[QUESTIONS ON THE MATERIAL]:
1 > Using the SPI transmit post, give short answers to the following:
(a) At what clock speed does the STM32L4S9AII6 run?
(b) After which API call does the poster try to set the "finished processing" flag immediately?
(c) Which register should be checked for the data before the master is told to come and get it?
2 > Decide whether each statement below agrees with the SPI transmit post. Reply yes or no for each, and quote the exact words that settle it.
(a) The STM32L4S9AII6 acts as the master.
(b) The two devices communicate over the SPI1 bus.
(c) The slave meets the deadline most of the time.

[READING TEXT]:
-- Opening Marker --
How to get validation that SPI transmit has TX data on peripheral and is ready for master get it?

MFolk.1 · ‎2023-01-06

I am using the STM32L4S9AII6 clocked at 120MHz. This device is being used as a slave to a master that is clocked at a much higher frequency. They communicate over the SPI1 bus. I am trying to optimize the rate of communication between these two devices.

How do I validate that the SPI transmit API call has TX data sent to the SPI peripheral and is ready for master get it? I need to set a flag (GPO pin) to the master when the slave has finished processing a command and is ready for another command. When I try to set this "finished processing" flag immediately after the HAL_SPI_TransmitReceive_IT() API call the master sends the next command and attempts to retrieve requested data from the last command simultaneously. However, most often the slave misses the deadline and the data that was intended to be sent to the master doesn't show up until the next command cycle.

Obviously the MCU is not able to get the data to the SPI peripheral fast enough before the master comes asking for this data. So I need a way to check/validate that the data is on the SPI peripheral TX register before setting this flag to tell the master "Your data is here, come and get it".

Any suggestions on how to do this?
-- Closing Marker --
[INFORMATION SUPPLIED]:
-- Opening Marker --
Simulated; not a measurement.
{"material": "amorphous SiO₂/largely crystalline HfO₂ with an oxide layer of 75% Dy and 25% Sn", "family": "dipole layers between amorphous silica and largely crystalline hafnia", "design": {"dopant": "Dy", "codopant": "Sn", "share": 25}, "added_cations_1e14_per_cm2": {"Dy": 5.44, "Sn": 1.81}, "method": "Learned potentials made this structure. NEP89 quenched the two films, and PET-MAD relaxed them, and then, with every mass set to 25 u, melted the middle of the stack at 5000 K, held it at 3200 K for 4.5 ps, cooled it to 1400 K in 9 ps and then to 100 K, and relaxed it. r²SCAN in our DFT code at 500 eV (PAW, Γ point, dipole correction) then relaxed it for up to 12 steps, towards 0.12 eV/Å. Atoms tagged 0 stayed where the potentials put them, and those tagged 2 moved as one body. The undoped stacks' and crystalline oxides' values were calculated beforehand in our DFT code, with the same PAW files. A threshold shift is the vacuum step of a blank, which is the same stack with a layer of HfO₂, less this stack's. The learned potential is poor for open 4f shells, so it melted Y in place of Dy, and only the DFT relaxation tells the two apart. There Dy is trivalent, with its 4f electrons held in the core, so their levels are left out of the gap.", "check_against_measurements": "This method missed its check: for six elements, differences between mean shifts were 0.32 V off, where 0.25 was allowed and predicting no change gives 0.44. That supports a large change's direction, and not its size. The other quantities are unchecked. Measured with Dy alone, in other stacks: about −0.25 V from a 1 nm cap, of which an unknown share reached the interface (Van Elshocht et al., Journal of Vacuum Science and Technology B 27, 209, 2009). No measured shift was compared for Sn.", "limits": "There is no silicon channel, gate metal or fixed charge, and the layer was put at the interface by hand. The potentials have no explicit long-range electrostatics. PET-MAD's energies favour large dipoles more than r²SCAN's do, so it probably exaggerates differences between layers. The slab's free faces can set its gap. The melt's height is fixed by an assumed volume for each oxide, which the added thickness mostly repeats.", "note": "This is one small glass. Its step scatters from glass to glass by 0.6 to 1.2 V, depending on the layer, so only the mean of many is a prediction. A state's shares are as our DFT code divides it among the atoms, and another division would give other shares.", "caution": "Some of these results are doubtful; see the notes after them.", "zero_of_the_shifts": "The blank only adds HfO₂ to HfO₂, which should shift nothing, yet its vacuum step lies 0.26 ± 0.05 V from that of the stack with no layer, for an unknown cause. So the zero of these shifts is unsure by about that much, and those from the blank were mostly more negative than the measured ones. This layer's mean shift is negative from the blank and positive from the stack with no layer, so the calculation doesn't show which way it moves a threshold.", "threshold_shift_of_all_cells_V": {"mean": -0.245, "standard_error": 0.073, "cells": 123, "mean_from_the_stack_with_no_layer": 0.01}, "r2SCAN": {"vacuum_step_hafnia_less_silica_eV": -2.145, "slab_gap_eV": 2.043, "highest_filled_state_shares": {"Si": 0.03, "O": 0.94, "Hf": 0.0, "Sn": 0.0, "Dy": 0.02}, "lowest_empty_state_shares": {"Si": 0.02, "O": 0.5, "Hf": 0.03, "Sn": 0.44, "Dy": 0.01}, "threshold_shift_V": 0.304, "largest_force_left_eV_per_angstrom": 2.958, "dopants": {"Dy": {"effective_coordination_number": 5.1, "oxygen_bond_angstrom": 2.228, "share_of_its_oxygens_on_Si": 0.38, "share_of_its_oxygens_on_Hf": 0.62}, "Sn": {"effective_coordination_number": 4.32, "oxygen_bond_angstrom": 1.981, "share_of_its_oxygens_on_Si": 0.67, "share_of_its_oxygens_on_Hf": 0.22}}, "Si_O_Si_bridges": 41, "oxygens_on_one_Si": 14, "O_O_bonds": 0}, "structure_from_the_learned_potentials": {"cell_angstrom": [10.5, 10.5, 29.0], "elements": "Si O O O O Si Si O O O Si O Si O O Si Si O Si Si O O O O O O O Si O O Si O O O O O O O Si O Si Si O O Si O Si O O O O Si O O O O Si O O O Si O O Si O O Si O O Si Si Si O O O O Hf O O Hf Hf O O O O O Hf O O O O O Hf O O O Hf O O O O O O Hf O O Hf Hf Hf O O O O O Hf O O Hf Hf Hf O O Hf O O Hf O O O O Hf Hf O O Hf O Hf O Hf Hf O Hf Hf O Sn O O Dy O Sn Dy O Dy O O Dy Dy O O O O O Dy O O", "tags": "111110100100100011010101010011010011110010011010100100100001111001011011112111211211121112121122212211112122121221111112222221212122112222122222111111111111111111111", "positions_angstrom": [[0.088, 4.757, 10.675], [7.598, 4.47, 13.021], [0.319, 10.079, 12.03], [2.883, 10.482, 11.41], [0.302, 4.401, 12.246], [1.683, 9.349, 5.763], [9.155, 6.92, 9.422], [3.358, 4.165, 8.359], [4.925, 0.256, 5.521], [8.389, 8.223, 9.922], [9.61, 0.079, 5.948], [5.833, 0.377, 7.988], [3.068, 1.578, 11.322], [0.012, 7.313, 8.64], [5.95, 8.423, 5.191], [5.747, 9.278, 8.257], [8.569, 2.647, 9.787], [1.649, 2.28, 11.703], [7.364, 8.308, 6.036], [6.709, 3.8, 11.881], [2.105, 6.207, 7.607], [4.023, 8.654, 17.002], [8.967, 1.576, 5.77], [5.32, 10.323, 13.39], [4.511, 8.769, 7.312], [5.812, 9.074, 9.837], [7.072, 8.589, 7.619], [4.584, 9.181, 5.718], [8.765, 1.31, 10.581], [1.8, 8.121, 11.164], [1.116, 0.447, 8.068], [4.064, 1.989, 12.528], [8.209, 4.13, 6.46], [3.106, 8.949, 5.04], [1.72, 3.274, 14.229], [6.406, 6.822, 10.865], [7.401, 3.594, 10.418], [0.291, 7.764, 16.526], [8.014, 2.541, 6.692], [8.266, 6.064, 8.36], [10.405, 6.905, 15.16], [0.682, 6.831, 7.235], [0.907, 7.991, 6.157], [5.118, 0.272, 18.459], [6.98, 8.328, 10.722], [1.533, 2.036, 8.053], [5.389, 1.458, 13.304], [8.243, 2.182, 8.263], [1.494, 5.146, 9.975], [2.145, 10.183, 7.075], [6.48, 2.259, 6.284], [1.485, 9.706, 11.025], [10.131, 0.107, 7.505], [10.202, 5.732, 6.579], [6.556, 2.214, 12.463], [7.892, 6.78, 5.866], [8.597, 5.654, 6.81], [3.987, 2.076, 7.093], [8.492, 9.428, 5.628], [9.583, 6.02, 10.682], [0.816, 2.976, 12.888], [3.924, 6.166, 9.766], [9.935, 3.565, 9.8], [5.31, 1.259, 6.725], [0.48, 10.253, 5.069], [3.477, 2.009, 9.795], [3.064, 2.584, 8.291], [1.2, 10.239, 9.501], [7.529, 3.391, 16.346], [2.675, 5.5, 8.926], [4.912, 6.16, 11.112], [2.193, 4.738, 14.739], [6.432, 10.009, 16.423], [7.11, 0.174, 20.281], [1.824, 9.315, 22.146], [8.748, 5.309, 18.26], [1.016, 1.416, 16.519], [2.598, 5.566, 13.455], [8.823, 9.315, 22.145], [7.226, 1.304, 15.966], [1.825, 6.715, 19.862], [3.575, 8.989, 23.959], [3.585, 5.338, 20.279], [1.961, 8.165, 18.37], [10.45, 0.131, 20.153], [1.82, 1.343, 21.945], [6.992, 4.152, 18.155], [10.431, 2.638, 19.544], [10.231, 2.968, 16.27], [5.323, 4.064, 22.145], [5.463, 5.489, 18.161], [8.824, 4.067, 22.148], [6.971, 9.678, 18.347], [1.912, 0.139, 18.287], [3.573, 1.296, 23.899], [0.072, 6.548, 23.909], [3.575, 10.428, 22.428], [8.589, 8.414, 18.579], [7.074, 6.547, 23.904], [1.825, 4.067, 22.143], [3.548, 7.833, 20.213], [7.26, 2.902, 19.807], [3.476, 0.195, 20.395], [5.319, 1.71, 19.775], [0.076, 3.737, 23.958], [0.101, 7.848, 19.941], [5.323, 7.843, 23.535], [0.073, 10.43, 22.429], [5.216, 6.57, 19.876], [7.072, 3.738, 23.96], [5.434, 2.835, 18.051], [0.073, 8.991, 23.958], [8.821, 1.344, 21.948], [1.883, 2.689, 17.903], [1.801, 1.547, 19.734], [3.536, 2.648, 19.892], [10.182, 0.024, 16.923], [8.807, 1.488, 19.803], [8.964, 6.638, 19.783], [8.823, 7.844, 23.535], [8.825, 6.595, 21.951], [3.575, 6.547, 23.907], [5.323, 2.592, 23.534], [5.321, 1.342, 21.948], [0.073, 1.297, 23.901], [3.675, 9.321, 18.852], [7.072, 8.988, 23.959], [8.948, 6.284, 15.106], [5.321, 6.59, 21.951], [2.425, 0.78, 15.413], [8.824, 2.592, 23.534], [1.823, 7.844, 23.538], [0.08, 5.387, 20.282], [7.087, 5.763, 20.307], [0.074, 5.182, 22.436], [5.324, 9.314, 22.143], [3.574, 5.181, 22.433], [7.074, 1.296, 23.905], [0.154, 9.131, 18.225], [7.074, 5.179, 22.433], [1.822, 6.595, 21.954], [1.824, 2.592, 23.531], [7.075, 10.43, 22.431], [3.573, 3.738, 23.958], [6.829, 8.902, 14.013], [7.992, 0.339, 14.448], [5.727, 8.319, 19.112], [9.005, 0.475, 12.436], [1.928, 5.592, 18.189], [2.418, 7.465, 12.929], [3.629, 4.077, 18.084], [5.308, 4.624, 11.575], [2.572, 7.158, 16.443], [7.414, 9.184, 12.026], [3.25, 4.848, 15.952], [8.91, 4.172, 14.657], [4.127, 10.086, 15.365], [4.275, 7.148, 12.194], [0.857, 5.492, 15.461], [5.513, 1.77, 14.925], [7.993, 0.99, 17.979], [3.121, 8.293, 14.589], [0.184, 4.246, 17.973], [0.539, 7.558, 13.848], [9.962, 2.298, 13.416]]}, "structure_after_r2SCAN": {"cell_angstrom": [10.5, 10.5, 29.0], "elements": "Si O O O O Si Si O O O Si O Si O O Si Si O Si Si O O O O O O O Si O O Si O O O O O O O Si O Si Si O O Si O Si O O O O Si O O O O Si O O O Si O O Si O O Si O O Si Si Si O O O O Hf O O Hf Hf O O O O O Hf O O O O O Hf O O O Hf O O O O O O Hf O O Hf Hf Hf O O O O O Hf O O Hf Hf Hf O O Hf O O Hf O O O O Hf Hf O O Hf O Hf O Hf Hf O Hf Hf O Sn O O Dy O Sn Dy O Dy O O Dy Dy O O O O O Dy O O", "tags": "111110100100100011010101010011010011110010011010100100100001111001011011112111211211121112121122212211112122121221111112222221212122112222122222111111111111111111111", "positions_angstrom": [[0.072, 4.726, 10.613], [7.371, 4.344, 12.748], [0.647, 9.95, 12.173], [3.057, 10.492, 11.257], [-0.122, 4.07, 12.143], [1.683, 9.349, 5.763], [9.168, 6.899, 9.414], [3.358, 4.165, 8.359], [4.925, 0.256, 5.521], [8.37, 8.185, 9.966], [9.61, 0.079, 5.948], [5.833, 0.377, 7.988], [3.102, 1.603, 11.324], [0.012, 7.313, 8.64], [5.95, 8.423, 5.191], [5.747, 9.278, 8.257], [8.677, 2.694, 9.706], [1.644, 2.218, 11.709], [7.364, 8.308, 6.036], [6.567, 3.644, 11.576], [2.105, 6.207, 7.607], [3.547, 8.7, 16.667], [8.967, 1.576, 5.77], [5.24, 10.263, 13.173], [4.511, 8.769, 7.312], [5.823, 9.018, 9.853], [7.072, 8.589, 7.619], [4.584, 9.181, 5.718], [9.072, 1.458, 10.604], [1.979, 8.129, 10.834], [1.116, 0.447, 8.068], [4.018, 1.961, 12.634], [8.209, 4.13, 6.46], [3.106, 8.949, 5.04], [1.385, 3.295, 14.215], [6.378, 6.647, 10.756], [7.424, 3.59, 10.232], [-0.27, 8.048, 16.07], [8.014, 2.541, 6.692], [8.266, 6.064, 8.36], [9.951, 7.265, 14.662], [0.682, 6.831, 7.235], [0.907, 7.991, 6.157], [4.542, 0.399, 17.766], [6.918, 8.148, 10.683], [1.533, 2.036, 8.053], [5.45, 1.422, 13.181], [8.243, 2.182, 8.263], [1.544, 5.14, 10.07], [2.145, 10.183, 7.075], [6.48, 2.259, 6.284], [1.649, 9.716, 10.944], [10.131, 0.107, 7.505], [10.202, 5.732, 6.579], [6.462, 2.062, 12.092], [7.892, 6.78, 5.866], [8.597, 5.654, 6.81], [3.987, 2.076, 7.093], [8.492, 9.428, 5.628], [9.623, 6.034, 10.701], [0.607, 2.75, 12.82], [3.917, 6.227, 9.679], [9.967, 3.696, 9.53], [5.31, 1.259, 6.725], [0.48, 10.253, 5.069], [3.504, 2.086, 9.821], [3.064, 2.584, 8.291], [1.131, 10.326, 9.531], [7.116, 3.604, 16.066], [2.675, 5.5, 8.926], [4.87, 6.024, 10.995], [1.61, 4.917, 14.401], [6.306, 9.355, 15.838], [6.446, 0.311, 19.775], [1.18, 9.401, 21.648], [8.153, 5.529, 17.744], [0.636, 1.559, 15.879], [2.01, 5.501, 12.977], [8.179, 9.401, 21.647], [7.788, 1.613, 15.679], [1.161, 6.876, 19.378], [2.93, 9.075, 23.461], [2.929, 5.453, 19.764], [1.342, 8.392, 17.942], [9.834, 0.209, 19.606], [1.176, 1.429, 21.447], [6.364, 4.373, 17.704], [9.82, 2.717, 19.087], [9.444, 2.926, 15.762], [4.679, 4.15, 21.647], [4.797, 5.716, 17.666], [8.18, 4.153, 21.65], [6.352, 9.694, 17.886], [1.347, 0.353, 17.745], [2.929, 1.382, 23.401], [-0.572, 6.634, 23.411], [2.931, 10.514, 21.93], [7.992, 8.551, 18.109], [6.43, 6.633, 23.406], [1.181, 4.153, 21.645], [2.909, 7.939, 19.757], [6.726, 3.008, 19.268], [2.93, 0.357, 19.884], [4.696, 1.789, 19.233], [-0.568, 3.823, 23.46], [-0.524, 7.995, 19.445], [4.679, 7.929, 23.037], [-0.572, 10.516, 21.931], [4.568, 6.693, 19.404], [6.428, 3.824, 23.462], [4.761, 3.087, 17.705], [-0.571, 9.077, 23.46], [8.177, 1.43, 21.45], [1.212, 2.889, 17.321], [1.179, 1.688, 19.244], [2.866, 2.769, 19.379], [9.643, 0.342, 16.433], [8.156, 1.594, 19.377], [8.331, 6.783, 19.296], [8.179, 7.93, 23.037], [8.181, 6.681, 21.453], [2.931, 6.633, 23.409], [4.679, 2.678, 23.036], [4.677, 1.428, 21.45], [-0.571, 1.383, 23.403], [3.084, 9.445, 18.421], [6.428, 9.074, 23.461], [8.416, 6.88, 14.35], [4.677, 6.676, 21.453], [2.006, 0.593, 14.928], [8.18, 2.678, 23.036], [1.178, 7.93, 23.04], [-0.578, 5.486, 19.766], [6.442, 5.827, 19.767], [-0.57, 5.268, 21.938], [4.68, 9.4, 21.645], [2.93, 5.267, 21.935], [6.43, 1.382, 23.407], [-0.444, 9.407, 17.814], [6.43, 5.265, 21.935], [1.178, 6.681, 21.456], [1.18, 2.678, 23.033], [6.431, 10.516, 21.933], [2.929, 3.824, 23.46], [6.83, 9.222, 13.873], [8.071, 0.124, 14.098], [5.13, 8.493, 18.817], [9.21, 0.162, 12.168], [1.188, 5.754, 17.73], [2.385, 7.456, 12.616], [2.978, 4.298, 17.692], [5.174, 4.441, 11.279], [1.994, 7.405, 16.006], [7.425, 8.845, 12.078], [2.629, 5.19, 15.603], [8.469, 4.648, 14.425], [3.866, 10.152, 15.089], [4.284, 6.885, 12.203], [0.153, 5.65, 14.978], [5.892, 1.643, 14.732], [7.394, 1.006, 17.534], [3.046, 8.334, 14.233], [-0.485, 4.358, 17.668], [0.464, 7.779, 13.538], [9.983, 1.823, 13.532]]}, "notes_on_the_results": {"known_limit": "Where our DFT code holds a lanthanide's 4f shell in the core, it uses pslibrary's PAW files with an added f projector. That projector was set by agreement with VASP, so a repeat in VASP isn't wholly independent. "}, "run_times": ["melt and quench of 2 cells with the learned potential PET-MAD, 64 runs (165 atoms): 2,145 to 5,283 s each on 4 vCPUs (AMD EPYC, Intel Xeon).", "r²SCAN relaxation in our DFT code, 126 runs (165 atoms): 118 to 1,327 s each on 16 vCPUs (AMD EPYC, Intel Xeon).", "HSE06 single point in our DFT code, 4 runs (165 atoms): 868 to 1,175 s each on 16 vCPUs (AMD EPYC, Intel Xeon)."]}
-- Closing Marker --
-- Opening Marker --
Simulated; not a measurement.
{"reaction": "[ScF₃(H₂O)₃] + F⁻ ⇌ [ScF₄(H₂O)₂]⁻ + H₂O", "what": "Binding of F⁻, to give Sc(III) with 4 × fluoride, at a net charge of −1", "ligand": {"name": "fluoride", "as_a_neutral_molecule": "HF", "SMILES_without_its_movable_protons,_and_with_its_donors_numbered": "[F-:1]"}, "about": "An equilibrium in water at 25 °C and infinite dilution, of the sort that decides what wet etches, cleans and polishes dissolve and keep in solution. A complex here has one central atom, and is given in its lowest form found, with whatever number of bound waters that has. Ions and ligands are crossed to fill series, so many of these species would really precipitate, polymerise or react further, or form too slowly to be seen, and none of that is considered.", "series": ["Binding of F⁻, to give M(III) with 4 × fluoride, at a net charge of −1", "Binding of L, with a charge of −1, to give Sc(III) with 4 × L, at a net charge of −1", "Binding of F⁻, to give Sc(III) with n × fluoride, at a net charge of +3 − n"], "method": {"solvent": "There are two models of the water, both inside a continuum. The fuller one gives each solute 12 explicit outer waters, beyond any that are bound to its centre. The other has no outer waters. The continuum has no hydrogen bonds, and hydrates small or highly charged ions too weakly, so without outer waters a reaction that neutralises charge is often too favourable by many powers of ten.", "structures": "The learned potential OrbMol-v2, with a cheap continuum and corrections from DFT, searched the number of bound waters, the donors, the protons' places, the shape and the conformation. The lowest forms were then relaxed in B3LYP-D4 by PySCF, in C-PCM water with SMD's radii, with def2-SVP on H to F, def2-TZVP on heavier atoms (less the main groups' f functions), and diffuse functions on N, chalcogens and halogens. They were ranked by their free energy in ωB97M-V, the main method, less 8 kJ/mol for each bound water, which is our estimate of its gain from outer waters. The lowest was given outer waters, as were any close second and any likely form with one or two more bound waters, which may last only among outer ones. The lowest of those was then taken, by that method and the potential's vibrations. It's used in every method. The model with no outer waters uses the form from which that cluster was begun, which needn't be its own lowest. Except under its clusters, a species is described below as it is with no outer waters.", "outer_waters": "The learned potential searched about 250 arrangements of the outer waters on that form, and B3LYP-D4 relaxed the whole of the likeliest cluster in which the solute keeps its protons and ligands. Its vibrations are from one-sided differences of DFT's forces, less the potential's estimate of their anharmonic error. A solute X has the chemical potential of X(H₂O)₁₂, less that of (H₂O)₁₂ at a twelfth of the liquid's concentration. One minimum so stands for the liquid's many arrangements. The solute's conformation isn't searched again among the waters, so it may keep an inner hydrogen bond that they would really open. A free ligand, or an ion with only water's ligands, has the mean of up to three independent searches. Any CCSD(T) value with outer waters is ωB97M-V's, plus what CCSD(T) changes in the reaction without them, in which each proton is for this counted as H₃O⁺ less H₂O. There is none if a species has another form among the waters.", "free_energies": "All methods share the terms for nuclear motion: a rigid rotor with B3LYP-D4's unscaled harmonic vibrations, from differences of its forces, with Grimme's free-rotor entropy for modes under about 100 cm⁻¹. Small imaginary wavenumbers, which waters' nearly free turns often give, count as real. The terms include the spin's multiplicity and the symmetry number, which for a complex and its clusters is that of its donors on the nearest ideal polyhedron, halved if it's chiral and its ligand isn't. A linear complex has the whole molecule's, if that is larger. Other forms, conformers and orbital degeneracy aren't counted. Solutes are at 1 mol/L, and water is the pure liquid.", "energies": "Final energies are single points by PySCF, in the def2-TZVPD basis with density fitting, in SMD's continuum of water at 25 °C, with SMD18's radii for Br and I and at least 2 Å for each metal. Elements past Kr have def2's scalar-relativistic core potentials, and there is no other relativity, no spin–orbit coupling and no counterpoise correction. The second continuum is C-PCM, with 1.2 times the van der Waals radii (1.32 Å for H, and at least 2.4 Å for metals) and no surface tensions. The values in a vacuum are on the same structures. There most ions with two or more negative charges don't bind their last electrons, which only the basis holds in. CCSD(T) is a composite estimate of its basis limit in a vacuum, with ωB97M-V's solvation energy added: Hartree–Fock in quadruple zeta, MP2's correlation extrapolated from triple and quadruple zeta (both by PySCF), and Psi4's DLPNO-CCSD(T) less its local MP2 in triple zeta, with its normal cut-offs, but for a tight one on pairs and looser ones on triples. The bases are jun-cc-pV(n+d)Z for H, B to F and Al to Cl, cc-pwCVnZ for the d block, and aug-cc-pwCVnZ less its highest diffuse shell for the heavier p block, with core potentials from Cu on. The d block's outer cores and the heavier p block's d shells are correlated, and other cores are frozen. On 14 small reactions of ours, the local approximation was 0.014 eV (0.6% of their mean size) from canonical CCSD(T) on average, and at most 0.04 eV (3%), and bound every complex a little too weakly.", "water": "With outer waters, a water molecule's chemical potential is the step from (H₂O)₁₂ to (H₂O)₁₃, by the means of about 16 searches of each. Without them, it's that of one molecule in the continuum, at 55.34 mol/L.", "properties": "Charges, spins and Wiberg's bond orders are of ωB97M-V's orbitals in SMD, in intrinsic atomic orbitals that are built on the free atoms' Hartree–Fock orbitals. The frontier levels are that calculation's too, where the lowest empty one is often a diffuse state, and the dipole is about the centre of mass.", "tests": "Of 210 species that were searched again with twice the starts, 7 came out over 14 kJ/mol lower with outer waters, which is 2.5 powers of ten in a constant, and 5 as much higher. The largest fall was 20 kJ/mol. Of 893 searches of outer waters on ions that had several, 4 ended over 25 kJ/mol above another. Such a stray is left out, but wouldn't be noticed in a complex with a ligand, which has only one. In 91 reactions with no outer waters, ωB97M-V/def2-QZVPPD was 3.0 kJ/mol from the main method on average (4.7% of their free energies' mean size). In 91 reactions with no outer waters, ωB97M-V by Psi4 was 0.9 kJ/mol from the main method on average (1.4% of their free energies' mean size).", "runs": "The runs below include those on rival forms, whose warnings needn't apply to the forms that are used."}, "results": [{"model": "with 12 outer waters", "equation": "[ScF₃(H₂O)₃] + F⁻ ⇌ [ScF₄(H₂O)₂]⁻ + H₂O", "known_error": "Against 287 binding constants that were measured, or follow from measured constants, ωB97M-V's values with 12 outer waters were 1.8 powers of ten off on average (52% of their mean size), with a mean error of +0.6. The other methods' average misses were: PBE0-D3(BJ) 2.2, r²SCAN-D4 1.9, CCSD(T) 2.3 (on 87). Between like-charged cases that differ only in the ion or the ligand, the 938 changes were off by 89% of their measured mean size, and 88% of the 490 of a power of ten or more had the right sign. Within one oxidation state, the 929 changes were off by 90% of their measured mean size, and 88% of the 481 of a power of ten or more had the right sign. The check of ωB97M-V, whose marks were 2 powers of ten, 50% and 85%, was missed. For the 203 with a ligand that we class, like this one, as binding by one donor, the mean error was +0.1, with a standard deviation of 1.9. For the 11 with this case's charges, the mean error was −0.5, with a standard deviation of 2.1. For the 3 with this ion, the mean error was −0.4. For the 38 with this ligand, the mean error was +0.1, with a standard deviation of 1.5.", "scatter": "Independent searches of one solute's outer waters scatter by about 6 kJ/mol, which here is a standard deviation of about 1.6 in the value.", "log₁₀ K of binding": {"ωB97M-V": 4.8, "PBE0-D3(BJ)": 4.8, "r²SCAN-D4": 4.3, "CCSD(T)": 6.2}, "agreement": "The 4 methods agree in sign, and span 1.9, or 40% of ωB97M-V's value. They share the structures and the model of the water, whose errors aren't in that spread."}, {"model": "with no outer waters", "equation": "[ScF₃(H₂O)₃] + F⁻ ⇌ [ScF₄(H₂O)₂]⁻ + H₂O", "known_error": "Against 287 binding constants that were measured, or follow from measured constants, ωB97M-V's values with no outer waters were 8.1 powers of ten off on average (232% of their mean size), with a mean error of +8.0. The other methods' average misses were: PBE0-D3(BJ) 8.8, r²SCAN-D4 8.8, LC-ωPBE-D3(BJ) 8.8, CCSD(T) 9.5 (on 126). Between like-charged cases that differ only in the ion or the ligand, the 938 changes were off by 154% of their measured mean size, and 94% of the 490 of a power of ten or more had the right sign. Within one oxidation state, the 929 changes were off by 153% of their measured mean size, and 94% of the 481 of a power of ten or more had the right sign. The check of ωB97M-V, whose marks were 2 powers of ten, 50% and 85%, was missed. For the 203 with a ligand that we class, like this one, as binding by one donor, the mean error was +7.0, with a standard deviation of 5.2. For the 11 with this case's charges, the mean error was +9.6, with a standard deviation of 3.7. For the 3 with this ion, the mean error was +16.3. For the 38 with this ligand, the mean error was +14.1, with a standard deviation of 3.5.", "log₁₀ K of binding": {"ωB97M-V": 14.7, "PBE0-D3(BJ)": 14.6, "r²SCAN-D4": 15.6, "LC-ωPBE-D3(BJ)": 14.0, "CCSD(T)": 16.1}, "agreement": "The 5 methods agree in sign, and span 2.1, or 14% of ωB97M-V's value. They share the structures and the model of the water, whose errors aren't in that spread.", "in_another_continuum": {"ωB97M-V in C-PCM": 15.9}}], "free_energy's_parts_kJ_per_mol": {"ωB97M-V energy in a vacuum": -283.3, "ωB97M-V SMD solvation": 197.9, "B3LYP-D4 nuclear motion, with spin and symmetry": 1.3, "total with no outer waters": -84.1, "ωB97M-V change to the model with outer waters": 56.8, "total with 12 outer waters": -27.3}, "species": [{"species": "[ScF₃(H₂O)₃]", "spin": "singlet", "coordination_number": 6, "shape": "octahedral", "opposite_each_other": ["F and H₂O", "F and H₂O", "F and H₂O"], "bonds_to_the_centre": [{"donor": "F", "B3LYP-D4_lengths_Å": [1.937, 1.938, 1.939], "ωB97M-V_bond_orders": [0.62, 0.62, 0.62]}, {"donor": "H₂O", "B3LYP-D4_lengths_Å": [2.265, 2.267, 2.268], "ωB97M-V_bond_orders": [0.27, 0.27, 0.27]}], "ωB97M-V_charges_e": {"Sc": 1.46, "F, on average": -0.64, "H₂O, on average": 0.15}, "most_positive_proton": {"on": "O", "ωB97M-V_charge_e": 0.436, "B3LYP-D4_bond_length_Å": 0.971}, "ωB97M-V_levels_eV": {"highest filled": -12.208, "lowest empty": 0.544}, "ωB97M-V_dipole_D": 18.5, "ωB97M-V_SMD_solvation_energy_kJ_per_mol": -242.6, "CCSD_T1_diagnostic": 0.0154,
-- Closing Marker --
[RESPONSES TO THE EXERCISE]:
1 >
(a) 120MHz
(b) HAL_SPI_TransmitReceive_IT()
(c) The SPI peripheral TX register

2 >
(a) No: "This device is being used as a slave"
(b) Yes: "They communicate over the SPI1 bus."
(c) No: "most often the slave misses the deadline"